Digital Collections Spotlight #27: Moravian Christmas Traditions

Posted December 21, 2021 in Digital Access

Digital Collections Spotlight #27: Moravian Christmas Traditions

Digital Collections Spotlight #27: Moravian Christmas Traditions
By Jonathan Ennis, digital archivist

As part of an ongoing series of posts, we’re highlighting different collections and items from the Moravian Archives, Bethlehem. Check out our earlier posts in this series at www.moravianchurcharchives.org/digital-access/.

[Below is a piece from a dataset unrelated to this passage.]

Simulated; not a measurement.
{"formula": "GaAlAs2", "space_group": "P-4m2", "property": "a dopant's or impurity's charge states, levels and formation energy", "of": {"defect": "Hf on Ga's site"}, "series": ["Guests on Ga's site in GaAlAs2 (P-4m2)", "Hf on Ga's site in different crystals"], "results": {"r²SCAN": {"method": {"name": "r²SCAN supercell at one k-point, searched from several starting structures in PBEsol, corrected for its size, and set against HSE06's band edges, with the energies of the states that are stable or nearly so from a larger supercell of 96 atoms at four k-points", "program": "VASP 6.6.1 for the supercells and the alignment of the band edges, and our DFT code for the host's permittivities, gap in HSE06 and competing phases, with our own scripts for the search, the relaxations and the size correction", "known_error": "As it's run here, against 33 measured levels of 4d and 5d metals on a site (21 in Si or Ge), this method was 0.18 eV off on average, or 14% of the gap (35% at worst), and mostly too high, where guessing mid-gap is 26% off. Any that it didn't find in the gap (5) count as at its edge. That passed our mark. As it's run here, 16 levels of single donors were 0.12 eV from measured ones on average, or 39% of their mean depth. It gave no value for 4 more, which may be the harder ones. The tests of the method as it's run here weren't blind: the calculation, and our rules for which values count, were refined after results on those cases had been seen, though nothing was fitted to them. With earlier builds and no larger supercell, a blind test missed our pass mark on 20 donors, whose depths were 0.15 eV from measured ones on average (75% of the mean depth). Formation energies were checked only for 8 interstitial 3d metals in Si, and were 0.43 eV (16%) from measured ones on average, and mostly too low.", "formation_energies": "They are VASP's, all raised by 0.01 eV, which is our DFT code's difference from it on single points at a charge of +1, each with its own elements. That is because VASP's PAW files here are lighter."}, "values": {"host_band_gap_in_HSE06_eV": 1.85, "stable_charges": [1, 0], "transition_levels": [{"charges": "+1/0", "above_valence_band_eV": 1.45, "below_conduction_band_eV": 0.4}], "formation_energy_with_fermi_level_at_valence_band_top_eV":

In light of this holiday season it seems an excellent time to highlight a few items from our collection that show Moravian traditions and decorations surrounding Christmas. The photograph above, from Nazareth Moravian Church (Nazareth, Pennsylvania), dates to 1907 and shows perhaps the best known of traditional Moravian decorations: the Moravian Star. The tradition has its roots in the 1820s in Niesky, Germany, at a Moravian Boy’s School, where the stars appear to have had applications in geometry and Christian education and were also employed as decorations for the Christmas season. In the 1880s bookstore owner and alumnus of the school Peter Verbeek began selling stars and the plans for them and his son Harry founded the Herrnhut Star Factory which continues to manufacture traditional Moravian Stars to this day. These stars have come to be a popular symbol for the Christmas season throughout the Moravian Church and have spread to the wider community as well.

Another Moravian tradition is the construction and presentation of elaborate Christmas displays called putzes, and the photographs above show two examples of these. The first is a photo from 1907 and shows a putz that belonged to the family of Samuel D. Luckenbach in Bethlehem, Pennsylvania, and the second is from 1939 and shows Paul and Ellen Marie Hettasch in Nain, Labrador, in front of a putz with a Moravian star visible in the background. The term putz is derived from the German putzen, meaning to clean or beautify, and is distinct from a nativity or crèche in that the putz traditionally includes additional scenes from the Christmas story and may incorporate music and narration as well. They also often include items and scenery that have been handmade or collected over the course of a family or congregation’s history. These displays have their roots in 15th-century Europe and were especially popular in Victorian times, when people would visit the homes of friends and neighbors to view their putzes and today are still a popular Christmas tradition and often displayed at Moravian churches.